Angels — the human kind — are like heroes: all around us, if you know where to look.

There’s a line in a book by Terry Pratchett* that best sums up part of the working definition of an angel, and (taken out of context), it goes something like this: anyone could have done it. Nobody did.

There may come a time in our lives, when we need help and we don’t know where to turn. And one person helps us. Just one. When we’d almost given up hope.

That’s it. That’s an angel. Someone who helps us when no one else will. Someone who’s there for us when it matters.

And, in a way, we make our own angels, or they make themselves, by being a presence in our lives. And they often appear in a form which surprises us and, often, when we least expect it.

Sans the white robes, the swans’ wings, and the halos, angels are just (“just”) regular human beings like you and me, who do something special: they’re there when we need them, they help us up again when we fall down, they give us what we need to carry on.

And it takes meeting an angel, sometimes, to appreciate the nature of a true gift. Whether that be friendship, or a helping hand, or someone who cares – or just life and being human.

These are the people who teach us what it means to give of ourselves — in fact, many of us only discover our own individual angels by being inspired to try to help them.

And then we see something, something we can’t quite describe, a gleam in their eyes, a look, a vivid impression of something beneath and beyond the outward frame – something that hints of harp strings and heartstrings (and plays upon both): a light, a sparkle, something beautiful, and intensely human.

An angel, a genuine, real-life — although maybe not-so-everyday — angel, has to be seen to be believed. But once you’ve seen, you can’t help but believe. That’s the beauty of an angel — who is a human being, nothing more, nothing less, but still, something more …

And, as Terry Pratchett reminds** us, one of the things about angels (sometimes) is ‘that you only ever get one‘.

An angel is the one we’re grateful to (who helps us when we fall),

For friendship true, for caring, and for being there at all.

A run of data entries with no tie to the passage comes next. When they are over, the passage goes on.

Estimated by a model fitted to DFT

- zincblende cadmium(II) telluride, complex formed by a substitutional O impurity at the Te site and a substitutional Y impurity at the Cd site: ML-estimated HSE06 binding energy (positive if they attract) (O_Te(0) + Y_Cd(+1) → O_Te–Y_Cd(+1)) 0.37 eV
- rutile tin(IV) oxide (No. 136), complex formed by a substitutional Al impurity at the Sn site and a substitutional Si impurity at the Sn site: ML-estimated HSE06 binding energy (positive if they attract) (Al_Sn(-1) + Si_Sn(0) → Al_Sn–Si_Sn(-1)) 0.07 eV
- monoclinic hafnium(IV) oxide, complex formed by Hf on the O site and a substitutional In impurity at the Hf site: ML-predicted HSE06 binding energy (positive if they attract) (between neutral defects) 4.5 eV
- alpha-Al2O3 (R-3c), B on Al's site next to interstitial Mn: estimated HSE06 binding energy (positive if they attract) (B_Al(+1) + Mn_i(+3) → B_Al–Mn_i(+4)) 1.12 eV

All values below are estimates from a machine-learned model of what the named method would give, not calculations or measurements. Some random noise has been added.

Note on Si on As's site next to W on Ga's site in CuAu-I ordered InGaAs2 (P-4m2, an ordered alloy): binding energy E_b (energy cost of separating the pair) for neutral defects with surrogate HSE06 is about -0.1 eV.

Here’s to the angels in our lives, who as we get to know them, and grow to care about them, become dearer to us than we could ever know at the moment of meeting them: they are our heroes, our guiding lights, our friends.

*: ‘Going Postal’, by Terry Pratchett. Give it a try. Really. Don’t let the title put you off — you won’t be disappointed. (Or, at least, it’s highly unlikely.)

**: Great writers never die. They live on in their stories. (In some ways, curiously appropriate, given the book in question.)